(Task brief):
The answer should be one number only, namely how many lines of the records hold the word "wavenumber".

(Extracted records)
::::::::

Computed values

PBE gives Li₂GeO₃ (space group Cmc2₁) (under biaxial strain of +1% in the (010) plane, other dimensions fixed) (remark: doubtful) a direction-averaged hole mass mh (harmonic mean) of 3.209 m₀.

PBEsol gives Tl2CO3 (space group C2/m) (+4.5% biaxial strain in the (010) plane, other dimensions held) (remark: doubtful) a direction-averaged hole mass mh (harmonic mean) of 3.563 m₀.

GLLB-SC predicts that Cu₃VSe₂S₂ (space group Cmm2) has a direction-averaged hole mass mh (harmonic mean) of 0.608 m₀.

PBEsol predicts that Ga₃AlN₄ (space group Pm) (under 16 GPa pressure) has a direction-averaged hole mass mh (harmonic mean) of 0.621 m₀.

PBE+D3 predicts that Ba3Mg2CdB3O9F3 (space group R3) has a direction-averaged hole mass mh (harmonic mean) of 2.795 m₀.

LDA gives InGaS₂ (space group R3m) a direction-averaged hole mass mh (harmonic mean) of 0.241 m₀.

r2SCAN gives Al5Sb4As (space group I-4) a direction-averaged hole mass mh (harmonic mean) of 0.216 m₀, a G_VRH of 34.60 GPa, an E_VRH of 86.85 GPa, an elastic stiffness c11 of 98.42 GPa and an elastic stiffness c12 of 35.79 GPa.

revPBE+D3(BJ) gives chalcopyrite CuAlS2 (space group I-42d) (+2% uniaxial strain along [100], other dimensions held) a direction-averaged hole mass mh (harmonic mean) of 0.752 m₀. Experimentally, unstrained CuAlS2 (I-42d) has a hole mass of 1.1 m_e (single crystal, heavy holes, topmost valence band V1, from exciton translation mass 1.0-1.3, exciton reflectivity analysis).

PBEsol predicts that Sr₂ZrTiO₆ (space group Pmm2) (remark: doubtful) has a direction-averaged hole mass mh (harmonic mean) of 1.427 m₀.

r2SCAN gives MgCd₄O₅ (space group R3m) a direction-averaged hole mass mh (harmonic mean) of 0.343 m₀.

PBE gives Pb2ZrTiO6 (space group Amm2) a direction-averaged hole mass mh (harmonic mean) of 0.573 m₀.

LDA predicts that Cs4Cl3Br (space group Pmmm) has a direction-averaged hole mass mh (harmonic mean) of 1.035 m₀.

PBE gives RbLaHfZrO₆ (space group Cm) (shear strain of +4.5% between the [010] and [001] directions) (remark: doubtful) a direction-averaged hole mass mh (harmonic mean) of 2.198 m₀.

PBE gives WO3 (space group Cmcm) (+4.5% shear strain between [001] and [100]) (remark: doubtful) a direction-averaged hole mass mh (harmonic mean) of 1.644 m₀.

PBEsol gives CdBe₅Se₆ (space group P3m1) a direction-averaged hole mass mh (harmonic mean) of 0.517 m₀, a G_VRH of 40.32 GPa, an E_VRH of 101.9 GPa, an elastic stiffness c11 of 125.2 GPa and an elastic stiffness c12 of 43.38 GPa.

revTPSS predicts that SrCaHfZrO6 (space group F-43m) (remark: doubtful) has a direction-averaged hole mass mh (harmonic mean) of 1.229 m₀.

::::::::

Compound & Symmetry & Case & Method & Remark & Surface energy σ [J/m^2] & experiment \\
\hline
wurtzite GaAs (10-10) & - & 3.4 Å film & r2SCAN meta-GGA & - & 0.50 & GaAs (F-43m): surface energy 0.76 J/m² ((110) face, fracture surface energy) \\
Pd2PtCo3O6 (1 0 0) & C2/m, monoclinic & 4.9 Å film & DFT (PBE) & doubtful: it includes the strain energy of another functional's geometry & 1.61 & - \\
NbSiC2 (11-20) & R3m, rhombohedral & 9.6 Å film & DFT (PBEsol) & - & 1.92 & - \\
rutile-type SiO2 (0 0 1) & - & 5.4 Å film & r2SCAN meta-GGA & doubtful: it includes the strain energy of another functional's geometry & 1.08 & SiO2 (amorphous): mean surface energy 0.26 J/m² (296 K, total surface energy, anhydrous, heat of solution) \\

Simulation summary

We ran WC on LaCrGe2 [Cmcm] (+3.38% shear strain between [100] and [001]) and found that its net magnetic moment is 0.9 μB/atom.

::::::::

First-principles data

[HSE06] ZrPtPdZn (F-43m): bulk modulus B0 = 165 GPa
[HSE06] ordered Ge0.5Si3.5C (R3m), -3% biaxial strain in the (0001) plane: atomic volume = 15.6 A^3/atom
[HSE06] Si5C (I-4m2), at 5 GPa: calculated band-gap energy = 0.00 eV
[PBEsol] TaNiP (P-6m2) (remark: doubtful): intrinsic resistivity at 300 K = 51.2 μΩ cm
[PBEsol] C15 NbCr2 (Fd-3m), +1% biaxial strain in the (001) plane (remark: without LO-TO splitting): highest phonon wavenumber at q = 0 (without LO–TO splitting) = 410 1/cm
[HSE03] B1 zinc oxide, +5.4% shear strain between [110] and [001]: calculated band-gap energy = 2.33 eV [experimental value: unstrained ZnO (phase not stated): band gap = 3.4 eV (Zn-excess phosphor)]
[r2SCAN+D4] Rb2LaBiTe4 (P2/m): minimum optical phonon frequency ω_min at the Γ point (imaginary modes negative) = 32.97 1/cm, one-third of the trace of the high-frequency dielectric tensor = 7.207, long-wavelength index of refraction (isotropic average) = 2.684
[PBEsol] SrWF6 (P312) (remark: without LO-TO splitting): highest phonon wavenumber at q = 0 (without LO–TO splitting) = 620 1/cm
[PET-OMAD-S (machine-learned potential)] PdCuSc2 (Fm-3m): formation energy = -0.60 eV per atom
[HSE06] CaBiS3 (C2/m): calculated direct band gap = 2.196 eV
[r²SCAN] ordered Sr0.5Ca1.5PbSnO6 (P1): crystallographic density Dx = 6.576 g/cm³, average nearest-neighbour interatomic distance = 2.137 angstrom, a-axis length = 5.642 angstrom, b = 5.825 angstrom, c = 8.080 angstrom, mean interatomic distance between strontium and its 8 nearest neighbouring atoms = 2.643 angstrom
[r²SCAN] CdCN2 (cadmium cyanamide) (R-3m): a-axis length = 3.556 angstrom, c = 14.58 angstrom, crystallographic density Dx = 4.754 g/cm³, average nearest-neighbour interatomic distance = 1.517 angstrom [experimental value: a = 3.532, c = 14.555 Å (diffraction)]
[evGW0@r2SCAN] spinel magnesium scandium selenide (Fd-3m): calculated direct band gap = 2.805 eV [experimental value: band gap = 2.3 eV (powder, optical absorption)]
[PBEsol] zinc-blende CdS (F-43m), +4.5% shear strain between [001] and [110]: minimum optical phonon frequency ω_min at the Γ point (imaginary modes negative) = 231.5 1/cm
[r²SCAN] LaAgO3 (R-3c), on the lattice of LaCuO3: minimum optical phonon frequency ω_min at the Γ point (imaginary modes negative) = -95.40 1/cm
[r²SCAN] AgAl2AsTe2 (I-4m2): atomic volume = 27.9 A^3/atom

::::::::

(Answer section):
2